Following constant violence by the residents of the illegal Yitzhar settlement and the Israeli army, which culminated on Saturday 20 September with the murder of 14 year old Suhayb Salin, the terror inflicted on the village of Asira al Qibliya has not abated. For the last 4 nights villagers have reported that at least 2 army jeeps have entered the village releasing sounds bombs between midnight and the early hours of the morning each night before leaving.
In the last month the residents of Yitzhar settlement have been inflicting a reign of terror on the local Palestinian population. Footage taken on a camera supplied by B’Teselm showed settlers and the army attacking residents of the village and vandalising their property. In a statement to the BBC the Israeli army said that they see “the wounding of civilian Palestinians as severe, and will continue to enforce law and order”. Indeed the then Israeli Prime Minister Ehud Olmert stated the attack was “intolerable” and police would be investigating.
International activists visited the village on Friday 26 September and no Israeli police or army officials had interviewed the villagers about the events that took place during the invasion by the Yitzhar settlers.

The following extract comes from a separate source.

0.3876], ["C", 0.6667, 0.6667, 0.3876], ["C", 0.8333, 0.0, 0.3876], ["C", 0.6667, 0.1667, 0.3876], ["C", 0.8333, 0.5, 0.3876], ["C", 0.0, 0.8333, 0.3876], ["C", 0.0, 0.3333, 0.3876], ["H", 0.1667, 0.6667, 0.3628], ["H", 0.3333, 0.0, 0.3628], ["H", 0.1667, 0.1667, 0.3628], ["H", 0.3333, 0.5, 0.3628], ["H", 0.5, 0.8333, 0.3628], ["H", 0.5, 0.3333, 0.3628], ["H", 0.6667, 0.6667, 0.3628], ["H", 0.8333, 0.0, 0.3628], ["H", 0.6667, 0.1667, 0.3628], ["H", 0.8333, 0.5, 0.3628], ["H", 0.0, 0.8333, 0.3628], ["H", 0.0, 0.3333, 0.3628], ["Si", 0.0027, 0.5, 0.0017], ["Si", 0.1703, 0.8292, 0.9991], ["Si", 0.0073, 0.0048, 0.9984], ["Si", 0.1693, 0.3353, 0.0017], ["Si", 0.3391, 0.6677, 0.0008], ["Si", 0.3374, 0.1691, 0.9989], ["Si", 0.5075, 0.5035, 0.9998], ["Si", 0.672, 0.8369, 0.001], ["Si", 0.5048, 0.9968, 0.997], ["Si", 0.669, 0.3339, 0.9998], ["Si", 0.8414, 0.6708, 0.0009], ["Si", 0.8374, 0.1693, 0.9997], ["C", 0.1704, 0.6657, 0.0152], ["C", 0.3379, 0.9999, 0.012], ["C", 0.1712, 0.1689, 0.0147], ["C", 0.3384, 0.5008, 0.0143], ["C", 0.5047, 0.8348, 0.0148], ["C", 0.5034, 0.3346, 0.0141], ["C", 0.6733, 0.6704, 0.0148], ["C", 0.8395, 0.0035, 0.014], ["C", 0.6686, 0.1659, 0.0132], ["C", 0.8358, 0.5012, 0.0147], ["C", 0.0072, 0.8375, 0.0138], ["C", 0.0021, 0.3338, 0.0152], ["Si", 0.1673, 0.6666, 0.0586], ["Si", 0.3344, 0.9998, 0.0573], ["Si", 0.1673, 0.1666, 0.0583], ["Si", 0.3343, 0.5, 0.0584], ["Si", 0.5008, 0.834, 0.0584], ["Si", 0.5002, 0.3333, 0.0581], ["Si", 0.6678, 0.6673, 0.0585], ["Si", 0.8347, 0.0007, 0.0581], ["Si", 0.6663, 0.1657, 0.0577], ["Si", 0.8333, 0.5001, 0.0585], ["Si", 0.0016, 0.8345, 0.058], ["Si", 0.9999, 0.333, 0.0588], ["C", 0.1667, 0.5, 0.0729], ["C", 0.3333, 0.8333, 0.0729], ["C", 0.1667, 1.0, 0.0729], ["C", 0.3333, 0.3333, 0.0729], ["C", 0.5, 0.6667, 0.0729], ["C", 0.5, 0.1667, 0.0729], ["C", 0.6667, 0.5, 0.0729], ["C", 0.8333, 0.8333, 0.0729], ["C", 0.6667, 1.0, 0.0729], ["C", 0.8333, 0.3333, 0.0729], ["C", 0.0, 0.6667, 0.0729], ["C", 0.0, 0.1667, 0.0729], ["Si", 0.1667, 0.5, 0.1169], ["Si", 0.3333, 0.8333, 0.1169], ["Si", 0.1667, 1.0, 0.1169], ["Si", 0.3333, 0.3333, 0.1169], ["Si", 0.5, 0.6667, 0.1169], ["Si", 0.5, 0.1667, 0.1169], ["Si", 0.6667, 0.5, 0.1169], ["Si", 0.8333, 0.8333, 0.1169], ["Si", 0.6667, 1.0, 0.1169], ["Si", 0.8333, 0.3333, 0.1169], ["Si", 0.0, 0.6667, 0.1169], ["Si", 0.0, 0.1667, 0.1169], ["C", 0.1667, 0.6667, 0.1315], ["C", 0.3333, 0.0, 0.1315], ["C", 0.1667, 0.1667, 0.1315], ["C", 0.3333, 0.5, 0.1315], ["C", 0.5, 0.8333, 0.1315], ["C", 0.5, 0.3333, 0.1315], ["C", 0.6667, 0.6667, 0.1315], ["C", 0.8333, 0.0, 0.1315], ["C", 0.6667, 0.1667, 0.1315], ["C", 0.8333, 0.5, 0.1315], ["C", 0.0, 0.8333, 0.1315], ["C", 0.0, 0.3333, 0.1315], ["Si", 0.1667, 0.6667, 0.1753], ["Si", 0.3333, 0.0, 0.1753], ["Si", 0.1667, 0.1667, 0.1753], ["Si", 0.3333, 0.5, 0.1753], ["Si", 0.5, 0.8333, 0.1753], ["Si", 0.5, 0.3333, 0.1753], ["Si", 0.6667, 0.6667, 0.1753], ["Si", 0.8333, 0.0, 0.1753], ["Si", 0.6667, 0.1667, 0.1753], ["Si", 0.8333, 0.5, 0.1753], ["Si", 0.0, 0.8333, 0.1753], ["Si", 0.0, 0.3333, 0.1753], ["C", 1.0, 0.5, 0.1898], ["C", 0.1667, 0.8333, 0.1898], ["C", 0.0, 0.0, 0.1898], ["C", 0.1667, 0.3333, 0.1898], ["C", 0.3333, 0.6667, 0.1898], ["C", 0.3333, 0.1667, 0.1898], ["C", 0.5, 0.5, 0.1898], ["C", 0.6667, 0.8333, 0.1898], ["C", 0.5, 1.0, 0.1898], ["C", 0.6667, 0.3333, 0.1898], ["C", 0.8333, 0.6667, 0.1898], ["C", 0.8333, 0.1667, 0.1898], ["Si", 1.0, 0.5, 0.2337], ["Si", 0.1667, 0.8333, 0.2337], ["Si", 0.0, 0.0, 0.2337], ["Si", 0.1667, 0.3333, 0.2337], ["Si", 0.3333, 0.6667, 0.2337], ["Si", 0.3333, 0.1667, 0.2337], ["Si", 0.5, 0.5, 0.2337], ["Si", 0.6667, 0.8333, 0.2337], ["Si", 0.5, 1.0, 0.2337], ["Si", 0.6667, 0.3333, 0.2337], ["Si", 0.8333, 0.6667, 0.2337], ["Si", 0.8333, 0.1667, 0.2337], ["C", 0.1667, 0.6667, 0.2484], ["C", 0.3333, 0.0, 0.2484], ["C", 0.1667, 0.1667, 0.2484], ["C", 0.3333, 0.5, 0.2484], ["C", 0.5, 0.8333, 0.2484], ["C", 0.5, 0.3333, 0.2484], ["C", 0.6667, 0.6667, 0.2484], ["C", 0.8333, 0.0, 0.2484], ["C", 0.6667, 0.1667, 0.2484], ["C", 0.8333, 0.5, 0.2484], ["C", 0.0, 0.8333, 0.2484], ["C", 0.0, 0.3333, 0.2484], ["H", 0.1667, 0.6667, 0.2732], ["H", 0.3333, 0.0, 0.2732], ["H", 0.1667, 0.1667, 0.2732], ["H", 0.3333, 0.5, 0.2732], ["H", 0.5, 0.8333, 0.2732], ["H", 0.5, 0.3333, 0.2732], ["H", 0.6667, 0.6667, 0.2732], ["H", 0.8333, 0.0, 0.2732], ["H", 0.6667, 0.1667, 0.2732], ["H", 0.8333, 0.5, 0.2732], ["H", 0.0, 0.8333, 0.2732], ["H", 0.0, 0.3333, 0.2732], ["O", 0.136, 0.7939, 0.9038], ["O", 0.5301, 0.5231, 0.9623], ["O", 0.0709, 0.3424, 0.7833], ["O", 0.6017, 0.9173, 0.8391], ["O", 0.5548, 0.1891, 0.7332], ["O", 0.6667, 0.9738, 0.7246], ["O", 0.3478, 0.6759, 0.9631], ["O", 0.2021, 0.5781, 0.7278], ["O", 0.586, 0.4486, 0.8468], ["Zr", 0.8379, 0.4994, 0.7022], ["O", 0.9915, 0.5128, 0.6736], ["O", 0.8881, 0.4148, 0.9098], ["O", 0.235, 0.6257, 0.7947], ["O", 0.1744, 0.3477, 0.6735], ["Zr", 0.4089, 0.3987, 0.8801], ["Zr", 0.6814, 0.6756, 0.935], ["Zr", 0.7143, 0.0158, 0.9285], ["O", 0.9955, 0.4915, 0.9636], ["O", 0.1568, 0.3294, 0.9631], ["O", 0.7312, 0.8564, 0.9046], ["O", 0.167, 0.8011, 0.9611], ["O", 0.8898, 0.0944, 0.8337], ["O", 0.6824, 0.8446, 0.9625], ["O", 0.7631, 0.1322, 0.7826], ["O", 0.8414, 0.1742, 0.9609], ["Zr", 0.4554, 0.3134, 0.8114], ["O", 0.1133, 0.7902, 0.781], ["O", 0.9794, 0.0068, 0.7789], ["Zr", 0.798, 0.5918, 0.8249], ["O", 0.9072, 0.4812, 0.8031], ["O", 0.4828, 0.8587, 0.897], ["O", 0.3406, 0.1685, 0.6742], ["O", 0.943, 0.159, 0.7279], ["O", 0.0738, 0.0022, 0.8684], ["Ga", 0.1323, 0.8679, 0.8648], ["O", 0.0632, 0.3642, 0.8453], ["O", 0.8149, 0.7209, 0.7848], ["O", 0.8125, 0.6524, 0.6733], ["Zr", 0.7384, 0.1778, 0.7388], ["Zr", 0.6034, 0.591, 0.7645], ["O", 0.9737, 0.7099, 0.8469], ["Zr", 0.0667, 0.5746, 0.7661], ["O", 0.5233, 0.5882, 0.9022], ["O", 0.3988, 0.4503, 0.7891], ["O", 0.005, 0.6786, 0.7295], ["O", 0.2775, 0.2889, 0.8414], ["Ga", 0.2894, 0.9475, 0.7717], ["O", 0.645, 0.1356, 0.9034], ["O", 0.0207, 0.0212, 0.9602], ["O", 0.6806, 0.2236, 0.8398], ["Zr", 0.8678, 0.2783, 0.8182], ["O", 0.4906, 0.5178, 0.6748], ["O", 0.9858, 0.0039, 0.675], ["O", 0.3758, 0.1218, 0.7906], ["O", 0.1663, 0.5754, 0.9166], ["Zr", 0.2724, 0.7859, 0.6996], ["O", 0.6022, 0.7871, 0.78], ["Zr", 0.0338, 0.3651, 0.9286], ["O", 0.6753, 0.8275, 0.6734], ["O", 0.3949, 0.5783, 0.8521], ["Zr", 0.9785, 0.6281, 0.9285], ["O", 0.3223, 0.6574, 0.673], ["O", 0.7702, 0.5664, 0.9108], ["O", 0.4789, 0.276, 0.8972], ["O", 0.6372, 0.4451, 0.7883], ["Zr", 0.2472, 0.4774, 0.8181], ["Ga", 0.8307, 0.9973, 0.6968], ["O", 0.6787, 0.3461, 0.6753], ["Zr", 0.7801, 0.9151, 0.8068], ["O", 0.8182, 0.8256, 0.724], ["Ga", 0.6669, 0.6717, 0.6963], ["Zr", 0.3801, 0.187, 0.7177], ["Zr", 0.3155, 0.7841, 0.9304], ["Zr", 0.9786, 0.8381, 0.7501], ["O", 0.7288, 0.7555, 0.8383], ["O", 0.8535, 0.679, 0.9624], ["O", 0.5104, 0.9781, 0.9585], ["Zr", 0.3032, 0.4889, 0.7037], ["O", 0.6682, 0.3335, 0.9619], ["O", 0.81, 0.1429, 0.6756], ["O", 0.9221, 0.1645, 0.9042], ["O", 0.206, 0.2845, 0.9056], ["O", 0.88, 0.3968, 0.7379], ["Ga", 0.1813, 0.1805, 0.9433], ["Zr", 0.0895, 0.2017, 0.757], ["O", 0.3279, 0.9644, 0.8541], ["O", 0.2033, 0.0103, 0.7377], ["Zr", 0.5759, 0.7549, 0.8688], ["O", 0.4428, 0.9487, 0.676], ["O", 0.1502, 0.8256, 0.6733], ["Zr", 0.0502, 0.1671, 0.8668], ["O", 0.4988, 0.652, 0.7274], ["O", 0.2893, 0.3133, 0.7315], ["Ga", 0.5236, 0.8245, 0.7457], ["O", 0.3727, 0.8679, 0.7447], ["Zr", 0.6685, 0.3332, 0.917], ["O", 0.6661, 0.5318, 0.726], ["O", 0.3332, 0.1781, 0.9609], ["Zr", 0.5322, 0.037, 0.862]]}, "definitions": "The barrier for holes is the channel's valence edge less the insulator's, and that for electrons is the insulator's conduction edge less the channel's. By our own rule, the glass's valence edge passes over one filled level for every 20 anions, which in oxides usually puts it 0.2 to 0.7 eV under the highest, and with nitrogen can put it further. Its conduction edge passes over up to as many empty levels that are spread over fewer than ten atoms.", "run_times": ["r²SCAN and HSE06 on the channel's crystal (8 atoms): 8 s on 16 vCPUs (Intel Xeon).", "melt, quench and vibrations of the glass with PET-MAD, 6 runs (116 atoms):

Suhayb Salin was shot in both legs followed by multiple bullet wounds to his chest by the Israeli army. The army alleged that Suhayb was heading towards the settlement in order to throw a Molotov cocktail, however, no evidence of such a device or any weapons have so far been presented. Amir Salin the brother of Suhayb, was arrested on the evening of Monday 22 September shortly after his brothers funeral and villagers and the family are still awaiting to hear on what charges.

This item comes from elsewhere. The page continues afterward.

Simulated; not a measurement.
{"formula": "NaAuSe2", "space_group": "P2_1/c", "property": "band gap under pressure", "method": {"name": "r²SCAN, from cells of slightly less and more volume with the shape and atoms relaxed, at 0 K", "program": "dft", "known_error": "In our tests of r²SCAN on nine mostly stiff crystals without moments, the gap's dE/d ln V was on average 1.0 eV from the measured one and its dE/dP 7 meV per GPa, though a soft crystal's error per GPa can be many times that."}, "notes": ["The slopes leave out spin–orbit coupling, which can change them.", "The remaining notes are on the crystal's structure and ground state.", "The gap in r²SCAN is typically 20 to 30% too narrow, by our tests."], "caution": "Some of these results are doubtful; see the notes after them.", "values": {"gap_slope_with_pressure_meV_per_GPa": -6.7, "gap_slope_with_log_volume_eV": 0.19, "least_direct_gap_slope_with_log_volume_eV": 0.83, "hydrostatic_bulk_modulus_GPa": 28.3}, "structure": {"cell": {"a": 7.006, "b": 8.467, "c": 6.78, "beta": 104.84}, "sites": [["Na", "4e", 0.23, 0.1317, 0.012], ["Au", "4e", 0.2831, 0.6311, 0.9937], ["Se", "4e", 0.0855, 0.6695, 0.253], ["Se", "4e", 0.4811, 0.0765, 0.7138]], "relaxed_in": "r²SCAN", "starting_structure": "a measured one from the Crystallography Open Database"}, "ground_state": {"method": "r²SCAN", "program": "dft", "energy_above_hull_meV_per_atom": 0, "band_gap_eV": 1.13, "band_gap_with_spin_orbit_eV": 1.11, "magnetic_order": "none"}, "notes_on_the_results": {"notes": ["With 2% less and more volume (steps of 0.02 in ln V), and the shape and atoms relaxed, the pressure changes by +0.60 and −0.54 GPa, which is a bulk modulus of 28.3 GPa. Each 1% of volume changes a by 0.28%, b by 0.45% and c by 0.23%, and the angles too.", "The r²SCAN gap changes by −4 meV when squeezed and by +4 meV when stretched, so dE/d ln V is 0.19 eV and dE/dP is −6.7 meV per GPa.", "The least direct gap changes by −18 meV when squeezed and by +15 meV when stretched, so its dE/d ln V is 0.83 eV and its dE/dP is −29.2 meV per GPa.", "A slope of under 1 eV in the volume is within the method's error, so even its sign is unsure.", "The remaining notes are on the crystal's structure and ground state.", "Learned potentials relaxed some other structures of this formula and put them higher, and DFT didn't calculate them, so one may still be lower."]}, "run_times": {"this_property": ["r²SCAN relaxation in a fixed cell, 9 runs (16 atoms, 120 k-points): from 14 s (3 steps) to 40 s (5 steps) on 16 vCPUs (AMD EPYC), summing to 3.9 min.", "r²SCAN single point with band energies, 3 runs (16 atoms): from 11 s (24 k-points, bands at 42 k-points) to 12 s (36 k-points, bands at 42 k-points) on 16 vCPUs (AMD EPYC), summing to 35 s.", "Together these used 71 vCPU-minutes."]}}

Much of the village’s land populated olive trees, falls near the settlement and with the harvest due to start in the next 2 weeks, collaboration between the army and the settlers to inflict violence on the Palestinian population, requires a strong international presence. The Israeli administration has only allowed 3 days for the farmers to access their lands in an area that requires at least 10 days to harvest. This leaves them open to violent and indeed fatal attacks by settlers during this economically important period for Palestinian farmers and their families, who rely heavily on the annual harvest.